In the world of small children, cardboard boxes are known to exert a powerful allure—perfect for constructing living room forts, playing hide-and-seek, and generally serving as three-dimensional canvases for creative expression. For most of us, that box-inspired enthusiasm eventually dies away. But for Chile-born, Los Angeles-based artist Rodrigo Valenzuela, packaging materials remain a source of magical potential.
To create his latest series of photographs, currently on view in “Present” at Upfor Gallery in Portland, Oregon, Valenzuela turned his studio into a theater-like space where he created, staged, and then photographed what he calls his “performances for the camera”—constructions made from discarded packaging that he had cast in concrete and clay.
Valenzuela, who has a background in performance art, has often focused on the overlooked aspects of the everyday American landscape in his work, and this case proves no exception. At his studio in downtown Los Angeles, Valenzuela culled his materials from the garbage of nearby stores selling electronics and audio equipment. “The packaging forms that I used as molds for the concrete were left in dumpsters or on the street,” he explained. “I like to work with what is at hand and I’ve done this for a long time.”
In the photographs, these constructions—which are formed without adhesive, balancing in place—conjure up disparate and often incongruous associations, from Latin American Brutalist architecture to medieval torture devices. Some of the structures also evoke the name he sometimes uses to describe them: “monsters.”

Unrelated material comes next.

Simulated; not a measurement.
{"formula": "V12CoGe3", "space_group": "Pmmm", "property": "Bader charges", "method": {"name": "r²SCAN, with Bader's analysis of the density", "program": "our DFT code", "known_error": "In our tests on over 100 crystals, our DFT code's and VASP's mean charges of an element differed by 0.01 e in the median, and by about 0.3 e at most, in perchlorates, where our DFT code's match a calculation with all the electrons."}, "notes": ["A Bader charge is not an oxidation state: in a salt it's usually smaller, and in an alloy it also counts how the atoms share the space.", "Our own script averages the atoms' charges, and gives any maximum of the density on a bond between two like atoms of a non-metal or metalloid to those atoms.", "Electrons between the atoms, as in an electride, count as an atom's unless the density has a maximum there.", "The remaining notes are on the crystal's structure and ground state.", "r²SCAN puts the magnetic metals Cr, Fe and Co too low in energy beside many of their compounds, so one that has been made can seem unstable, most of all where that element is among its competing phases."], "caution": "The crystal's structure or ground state is in some doubt; see the notes after the results.", "values": {"mean_charges_e": {"V": 0.47, "Co": -1.46, "Ge": -1.41}, "mean_basin_volumes_Å3": {"V": 11.5, "Co": 16.0, "Ge": 18.1}}, "structure": {"cell": {"a": 4.695, "b": 4.714, "c": 9.422}, "sites": [["V", "2m", 0, 0.2561, 0], ["V", "2n", 0, 0.2452, 0.5], ["V", "2s", 0.5, 0, 0.1159], ["V", "2s", 0.5, 0, 0.3696], ["V", "4x", 0.2531, 0.5, 0.2452], ["Co", "1f", 0.5, 0.5, 0], ["Ge", "1h", 0.5, 0.5, 0.5], ["Ge", "2q", 0, 0, 0.25]], "relaxed_in": "r²SCAN", "starting_structure": "a guess, made by putting other elements into a known structure and scaling its cell"}, "ground_state": {"method": "r²SCAN", "program": "our DFT code", "energy_above_hull_meV_per_atom": 14, "magnetic_order": "antiferromagnetic"}, "notes_on_the_results": {"notes": ["The remaining notes are on the crystal's structure and ground state.", "Only some starts reach its moments, and DFT often gives such a metal moments that the real one lacks, so this one's may not be real."]}, "run_times": {"this_property": ["Our DFT code, r²SCAN single point with Bader charges (32 atoms, 224 k-points, spin-polarised): 2.2 min on 16 vCPUs (AMD EPYC)."]}}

But Valenzuela warns against getting too caught up in specific, static associations or references. He often deconstructs his creations and then reassembles them later on—the ability to play with the discarded objects of capitalist society creates essential and radical possibilities.
“Concrete is the basic building block (pun intended) of most institutions of capitalism. It is the basic structure of this series as well. We have created institutions out of a collective necessity. We can also take them apart and restructure them to serve us,” Valenzuela said. “There is a certain porosity and malleability in this work, physically and conceptually, I wanted to make so people could think with rather than about the work.”
“Present” is on view at Upfor Gallery through November 2, 2019.